Therefore, I appeal to the Minister this time to accept the revised wording. We have taken on board what he said last time and we think it quite inequitable that people should be forced to accept jobs by the threat of deprivation of benefit, jobs which are at a sub-standard level at which employers are being subsidised by the social ecurity system. I support the amendment.

Lord Skelmersdale

My Lords, that is all very well, but the Bill does not do anything of the sort, as I hope to go on to explain. I should point out that although the noble Earl, Lord Russell, has tried to redraft this amendment, I am afraid that in terms of drafting it inevitably suffers from much the same deficiencies as did its predecessor, but I should not dream of dwelling on that.

The real charge here is that the Government are forcing people into work against their own economic interests. As I said, we are not doing that. Family credit ensures that very few people will be worse off in work than on social security benefits. However, the important matter is that no one will be forced.
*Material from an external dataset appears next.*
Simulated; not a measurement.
{"material": "Sr₅Si₃ on β-Ga₂O₃(100)", "family": "contacts to zinc oxide and gallium oxide", "design": {"semiconductor": "beta-Ga2O3", "face": "(100)", "contact": "Sr5Si3"}, "name": "Sr₅Si₃ on β-Ga₂O₃(100)", "semiconductor": "beta-Ga2O3", "semiconductor_face": "(100)", "contact": "Sr5Si3", "contact_structure": "relaxed from COD 8101453", "contact_space_group": "I4/mcm", "spin": "none, so any magnetic order is left out", "terminating_element": null, "segregated_element": null, "method": "Periodic cells of alternating semiconductor and contact, each with two interfaces and its own orientation of the contact, which takes the strain. The learned potential PET-MAD chose each cell's endings and arrangement. The DFT code then relaxed all but the semiconductor's middle in r²SCAN (PAW, 480 eV). A barrier joins r²SCAN's Fermi level to the bulk's HSE06 band edges through the electrostatic potential in that middle. It and the interface energy are means of the cell's two interfaces. The interface energy is against the bulk semiconductor and the strained contact, whose strain energy is the learned potential's, at the chemical potentials given, which are in the middle of any range that is left free, and against the pure element for any added atoms. That with no reservoir has each cell at the potentials that favour it least, of those that the two crystals allow. A relaxation has settled once its forces are under 0.12 eV/Å and the next step promises under 0.03 eV, or once they are under 0.35 eV/Å and two steps have gained under 0.03 eV.", "check_against_measurements": {"summary": "This method failed its comparison with measurements on such contacts. Against published electron barriers of 28 contacts on ZnO and β-Ga₂O₃, it was 0.57 eV off (root mean square), and 0.28 eV too low on average. The difference between two contacts was 0.75 eV off, which is worse than the 0.25 eV of predicting none, as it makes barriers vary with the metal far more than measured ones do. Compounds and interface energies are unchecked. That comparison came before the search was made to favour stoichiometric faces, and a rerun of most of its cases was still worse than predicting none. The calculated gaps of ZnO and β-Ga₂O₃ are only 2.50 and 4.19 eV, against a measured 3.35 (as quoted in Allen's thesis, University of Canterbury, 2008) and 4.88 (as quoted by Mock et al., Physical Review B 96, 245205, 2017), so hole barriers are probably too low. So these values are this method's, and aren't known to be a real contact's.", "properties": {}}, "notes": ["every interface is clean and at 0 K; the search lets the outer 3 to 4 Å of each crystal mix, which for a reactive metal can take up most or all of the contact, as that may be only 11 Å thick", "the search is short and can miss the lowest arrangement, and the barriers have no image lowering or band bending", "the k-mesh is shifted to leave out the zone's centre, so states at a band's very edge aren't sampled; a negative barrier means that the Fermi level lies in the band, and its size is rough", "in choosing the cells, any more or less O than a stoichiometric face has was priced at whichever end of the semiconductor's range of chemical potentials favours it least"], "caution": "Some of these results are doubtful; see the notes after them.", "electron_barrier_eV": 0.12, "hole_barrier_eV": 4.07, "hse06_band_gap_eV": 4.19, "interface_energy_J_per_m2": -2.34, "interface_energy_with_no_reservoir_J_per_m2": -1.08, "values_are": "means over the cells", "cells_without_a_result": 0, "barrier_standard_error_eV": 0.27, "barrier_standard_error_is": "from the 0.27 eV by which such a contact's cells usually scatter", "chemical_potentials_against_the_elements_eV": {"Ga": -2.61, "O": -1.74, "Sr": -0.39, "Si": -0.65}, "cells": [{"contact_face": "(001)", "contact_strains_percent": [6.2, 1.5], "area_angstrom2": 70.6, "formula": "Ga71O112Si12Sr24", "electron_barrier_eV": 0.12, "hole_barrier_eV": 4.07, "interface_energy_J_per_m2": -2.34, "rough_electron_barriers_at_the_semiconductors_upper_and_lower_faces_from_the_field_in_its_middle_eV": [0.06, 0.18], "k_mesh": [4, 4, 1], "largest_force_eV_per_angstrom": 0.07, "relaxation_settled": true, "thickest_mixed_layer_angstrom": 2.8, "contact_atoms": 36, "contact_atoms_over_3.6_angstrom_from_the_semiconductors": 16, "structure_from_the_learned_potential": {"lattice_angstrom": [[6.077, 5.808, 0.0], [-6.077, 5.808, 0.0], [-3.137, -0.186, 43.435]], "species": ["Si", "Si", "O", "O", "O", "Ga", "Ga", "Ga", "Sr", "Sr", "O", "O", "O", "Sr", "O", "Sr", "O", "O", "O", "O", "Ga", "Ga", "O", "O", "O", "Ga", "O", "Ga", "Ga", "Ga", "Ga", "Ga", "O", "O", "O", "O", "O", "O", "O", "O", "Ga", "Ga", "Ga", "Ga", "Ga", "Ga", "Ga", "Ga", "O", "O", "O", "O", "O", "O", "O", "O", "O", "O", "O", "O", "O", "O", "O", "O", "Ga", "Ga", "Ga", "Ga", "Ga", "Ga", "Ga", "Ga", "O", "O", "O", "O", "O", "O", "O", "O", "Ga", "Ga", "Ga", "Ga", "Ga", "Ga", "Ga", "Ga", "O", "O", "O", "O", "O", "O", "O", "O", "O", "O", "O", "O", "O", "O", "O", "O", "Ga", "Ga", "Ga", "Ga", "Ga", "Ga", "Ga", "Ga", "O", "O", "O", "O", "O", "O", "O", "O", "Ga", "Ga", "Ga", "Ga", "Ga", "Ga", "Ga", "Ga", "O", "O", "O", "O", "O", "O", "O", "O", "O", "O", "O", "O", "O", "O", "O", "O", "Ga", "Ga", "Ga", "Ga", "Ga", "Ga", "Ga", "Ga", "O", "O", "O", "O", "O", "O", "O", "O", "Ga", "Ga", "Ga", "Ga", "O", "Ga", "Ga", "O", "O", "Ga", "O", "O", "Ga", "O", "O", "O", "Ga", "Ga", "O", "O", "Ga", "O", "O", "O", "O", "Sr", "Ga", "O", "O", "Sr", "Sr", "Sr", "O", "Sr", "Sr", "Si", "Si", "Si", "Si", "Sr", "Sr", "Sr", "Sr", "Si", "Si", "Sr", "Sr", "Sr", "Sr", "Sr", "Si", "Si", "Si", "Si", "Sr", "Sr", "Sr", "Sr", "Sr"], "cartesian_positions_angstrom": [[2.783, 3.569, -16.059], [-2.87, 3.763, -15.868], [0.728, 7.014, -14.91], [4.426, 6.497, -14.441], [-4.181, 6.632, -14.119], [-1.588, 2.522, -14.169], [1.587, 8.601, -14.247], [1.654, 2.691, -14.073], [-1.425, 7.8, -13.773], [2.405, 5.679, -13.136], [-0.033, 2.88, -13.146], [0.281, 9.223, -13.057], [3.012, 8.432, -12.898], [-0.056, 0.099, -12.783], [2.928, 3.285, -12.824], [-2.922, 5.105, -12.8], [-1.718, 7.118, -11.342], [1.447, 1.599, -11.049], [1.485, 7.395, -11.038], [-1.478, 1.4, -11.052], [0.202, 8.924, -10.98], [3.025, 2.892, -10.981], [1.444, 4.363, -11.006], [-1.54, 4.135, -10.996], [-4.467, 4.45, -11.007], [0.039, 2.985, -10.952], [-1.42, 10.029, -10.99], [3.138, 8.466, -10.872], [-1.535, 5.786, -10.039], [1.448, 5.86, -9.929], [4.555, 5.729, -9.89], [-4.543, 5.948, -9.878], [3.052, 2.873, -9.036], [0.031, 8.696, -9.03], [3.002, 5.866, -8.975], [0.006, 2.888, -8.978], [-0.078, 5.902, -8.971], [-2.996, 5.885, -8.952], [3.052, 8.664, -8.965], [0.004, 0.049, -8.922], [-1.499, 8.694, -7.951], [1.536, 2.91, -7.921], [1.524, 8.716, -7.9], [-1.498, 2.904, -7.888], [3.032, 5.727, -7.022], [-0.015, 5.732, -7.021], [-3.027, 5.731, -7.015], [-0.0, 11.524, -7.001], [4.55, 4.502, -7.069], [1.513, 4.52, -7.05], [-4.546, 4.512, -7.019], [-1.518, 4.507, -7.0], [-4.544, 7.15, -6.911], [1.51, 7.144, -6.908], [-1.512, 7.158, -6.901], [4.555, 7.137, -6.895], [-3.038, 5.958, -5.066], [0.002, 0.146, -5.067], [0.001, 5.956, -5.067], [3.038, 5.952, -5.072], [-3.038, 8.578, -4.931], [0.0, 2.77, -4.931], [0.0, 8.578, -4.931], [3.038, 8.578, -4.931], [-1.519, 7.369, -4.864], [1.519, 1.561, -4.864], [1.519, 7.369, -4.864], [-1.519, 1.561, -4.864], [-3.038, 4.38, -4.054], [0.0, 10.188, -4.054], [0.0, 4.38, -4.054], [3.038, 4.38, -4.054], [-1.519, 4.423, -3.02], [-4.557, 4.423, -3.02], [1.519, 4.423, -3.02], [4.557, 4.423, -3.02], [-1.519, 7.234, -2.931], [-4.557, 7.234, -2.931], [1.519, 7.234, -2.931], [4.557, 7.234, -2.931], [0.0, 7.276, -1.897], [-3.038, 7.276, -1.897], [3.038, 7.276, -1.897], [0.0, 1.469, -1.897], [-1.519, 4.288, -1.087], [1.519, 10.096, -1.087], [1.519, 4.288, -1.087], [-1.519, 10.096, -1.087], [0.0, 3.079, -1.02], [-3.038, 3.079, -1.02], [3.038, 3.079, -1.02], [0.0, 8.886, -1.02], [0.0, 5.69, -0.913], [-3.038, 5.69, -0.913], [3.038, 5.69, -0.913], [0.0, 11.498, -0.913], [-1.519, 4.504, 0.913], [-4.557, 4.504, 0.913], [1.519, 4.504, 0.913], [4.557, 4.504, 0.913], [-1.519, 7.116, 1.02], [-4.557, 7.116, 1.02], [1.519, 7.116, 1.02], [4.557, 7.116, 1.02], [0.0, 5.907, 1.087], [-3.038, 5.907, 1.087], [3.038, 5.907, 1.087], [0.0, 0.099, 1.087], [-1.519, 2.918, 1.897], [1.519, 8.726, 1.897], [1.519, 2.918, 1.897], [-1.519, 8.726, 1.897], [0.0, 2.961, 2.931], [-3.038, 2.961, 2.931], [3.038, 2.961, 2.931], [0.0, 8.769, 2.931], [0.0, 5.772, 3.02], [-3.038, 5.772, 3.02], [3.038, 5.772, 3.02], [0.0, 11.58, 3.02], [1.519, 5.814, 4.054], [-1.519, 5.814, 4.054], [4.557, 5.814, 4.054], [-4.557, 5.814, 4.054], [0.0, 2.826, 4.864], [3.038, 8.634, 4.864], [-3.038, 8.634, 4.864], [0.0, 8.634, 4.864], [1.519, 1.616, 4.931], [-1.519, 1.616, 4.931], [-1.519, 7.424, 4.931], [1.519, 7.424, 4.931], [1.518, 4.238, 5.071], [-1.522, 4.238, 5.069], [-1.518, 10.045, 5.073], [1.522, 10.045, 5.071], [0.002, 3.049, 6.901], [-0.003, 8.859, 6.908], [3.041, 3.052, 6.916], [-3.042, 3.042, 6.927], [3.044, 5.67, 7.027], [-0.009, 11.488, 7.034], [-3.042, 5.661, 7.041], [0.006, 5.676, 7.049], [-1.513, 4.464, 7.008], [-4.571, 4.464, 7.016], [1.524, 4.463, 7.021], [4.559, 4.459, 7.033], [-3.047, 7.28, 7.885], [-0.024, 1.486, 7.894], [3.032, 7.269, 7.905], [0.014, 7.297, 7.905], [-1.525, 7.308, 8.957], [1.502, 1.504, 8.963], [-1.484, 4.284, 8.951], [1.485, 10.128, 8.969], [1.537, 4.334, 8.98], [4.549, 7.288, 9.005], [1.522, 7.292, 9.001], [-1.503, 10.177, 9.013], [-3.032, 4.163, 9.867], [0.016, 4.504, 9.942], [3.046, 4.317, 9.991], [0.012, 10.307, 10.013], [-3.025, 5.787, 10.882], [1.519, 1.545, 10.88], [-1.533, 7.279, 10.875], [-0.014, 6.017, 10.975], [-3.05, 8.566, 10.995], [4.478, 7.18, 10.953], [3.023, 8.523, 11.014], [0.021, 0.246, 11.042], [1.527, 7.226, 10.979], [-0.027, 8.717, 11.049], [0.062, 2.973, 11.097], [3.024, 5.838, 11.115], [-3.322, 5.288, 12.639], [-0.488, 3.268, 12.853], [-1.477, 7.374, 12.868], [-4.145, 7.01, 12.92], [0.028, 8.748, 12.943], [-1.424, 1.642, 12.979], [1.301, 7.285, 13.076], [-1.836, 4.474, 13.337], [1.41, 10.042, 13.299], [2.82, 5.256, 13.534], [-2.868, 7.937, 14.02], [0.778, 3.839, 14.039], [-1.173, 9.714, 14.047], [0.138, 0.261, 14.184], [-0.422, 6.0, 14.53], [2.94, 8.542, 14.528], [-1.763, 4.454, 16.688], [-0.357, 9.354, 16.41], [0.36, 3.328, 16.41], [-2.929, 7.569, 16.444], [-3.296, 5.258, 16.742], [1.854, 6.393, 16.793], [4.247, 6.347, 16.783], [3.186, 8.642, 18.6], [3.018, 4.262, 18.862], [-0.81,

While we believe it right that, immediately after becoming unemployed, a claimant should be able to concentrate on looking for work which offers a rate of pay similar to that which he has been receiving—and we are providing that by way of our concept of a "permitted period"—we do not believe that an automatic right to a certain level of pay is helpful thereafter.

We think the present legislation is unnecessarily restrictive and has an adverse effect on the availability of work. Employers seek to recruit the staff they need at rates of pay they can afford. If they cannot recruit staff at anything other than a so-called "rate for the job", this inevitably will have an adverse and unnecessary effect on their ability to develop their business and generate more jobs. The noble Baroness will agree that that cannot be in the interests of employers. It benefits no one.
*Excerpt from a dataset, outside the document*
back bond); the atom's end groups: F₂; the atom's bonds to the solid: 2; the earlier steps: 1 × HF)", "what_changes": "the atom that the radical attacks", "here": "its neighbour"}, {"series": "A radical breaks one of a surface atom's bonds (the etchant: H; the atom's end groups: F₂; the atom's bonds to the solid: 2; the atom that the radical attacks: its neighbour; the earlier steps: 1 × HF; the kind of bond: one to the solid)", "what_changes": "the surface and its site", "here": "amorphous SiO₂ with 4.1 OH per nm²; site 1; (*O)₂SiF₂; bond to *O (a back bond)"}, {"series": "A radical breaks one of a surface atom's bonds (the etchant: H; the surface: amorphous SiO₂ with 4.1 OH per nm²; the site: 1; the atom's end groups at first: F; the atom that the radical attacks: its neighbour; the kind of bond: one to the solid; the earlier steps' gas: HF)", "what_changes": "the number of earlier steps on that atom", "here": "1, (*O)₂SiF₂, bond to *O (a back bond)"}], "method": {"slab": "The slab was cut from a glass that the learned potential PET-MAD-S 1.6 quenched from the melt, and that r²SCAN+rVV10 relaxed to zero stress. Its lower part is held, and the cut bonds there are capped with H or OH. That potential chose which silanols to condense, and annealed the top, and r²SCAN+rVV10 then chose among several forms. For this record DFT relaxed all but the 34 held atoms of the slab's 102 (Si₂₉H₁₂O₅₉F₂), in a periodic cell of 12.05 by 12.04 Å at 91° (1.45 nm²) that is 25 Å high. The cell's sides and the held atoms' places were set beforehand, with our DFT code, another plane-wave PAW code.", "dft": "Plane-wave PAW DFT in VASP 6.6.1, with a cutoff of 500 eV, the Γ point alone, Gaussian smearing of 0.01 eV and a dipole correction. Each gas is one molecule in a box, at the same cutoff. The PAW datasets are VASP's F_GW_new, H_GW, O_GW_new and Si, whose projectors are applied in real space on slabs. Structures were converged on r²SCAN+rVV10's own forces, to 0.03 eV/Å unless a doubt says otherwise, by our optimiser, in which a learned potential only chooses the next point. Each energy is then a single point from a fresh start, with its total moment held at a whole number. Where a closed shell on a slab had orbitals that polarise easily, or a narrow gap, a start with opposed moments was tried too, and a triplet if that won, if the gap was narrow or, in r²SCAN+rVV10, if one atom had filled and empty levels close together. A molecule with a small gap was tried at other total moments. Other methods began from r²SCAN+rVV10's moments, and on a slab kept an open shell's total. The lowest state is given, and that search can miss a lower one. The values in HSE06-D3(BJ), rev-vdW-DF2 and RPBE are such single points on r²SCAN+rVV10's structures, and not those methods' own minima or saddles. RPBE has no dispersion term, so can put a state that dispersion binds, as it does a large adsorbed molecule, far too high. Short launches in RPBE start each run, seed its spins, and print the charges of r²SCAN+rVV10's orbitals, which they then hold still. Their energies and forces, of which VASP can warn, aren't used.", "search": "Paths were searched with the potential PET-MAD (PET-MAD-S 1.6, learned from r²SCAN without spin), with D3(BJ) added. From 2 choices of reacting atoms it relaxed 128 poses with the bonds half made, tried to climb from 26 of them to saddles, and drove the bonds from 42 other starts, and found 0 paths. One of the lowest paths was then tried in DFT. Each saddle has a negative curvature in DFT, and was followed down on both sides. A lower path, or another reaction altogether, may exist. Any barrier between the gas and the path's start wasn't searched for in DFT. Beside those counts, a second search from 40 new starts, with another learned potential, offered DFT one further path. The path that is given came from it. Paths that begin after some other reaction were refused. The lowest product was also sought by a second search, from new starts. Products with no other broken bond were also sought from every side of the bond. In a further try DFT led the etchant to the bond along 2 open lines, which PET-MAD had helped to choose. On a line, one of the etchant's atoms was held near points 0.2 Å apart while the rest relaxed roughly, and was then let go. Saddles were sought freely from the humps of any line that ended as asked. Of 2 starts, none gave the step's new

An employer must be able to take into consideration how up to date are the abilities, skills and experience of potential recruits in deciding what pay to offer them. It cannot be right that people should continue to expect to be paid on the basis of a job they left months or even years previously. Nor should they be encouraged to hold out such hopes. I believe the noble Baroness said that the majority of unemployed people do not; but this is a case where we are concerned not with the majority but with the minority who have unrealistic expectations of what they are worth.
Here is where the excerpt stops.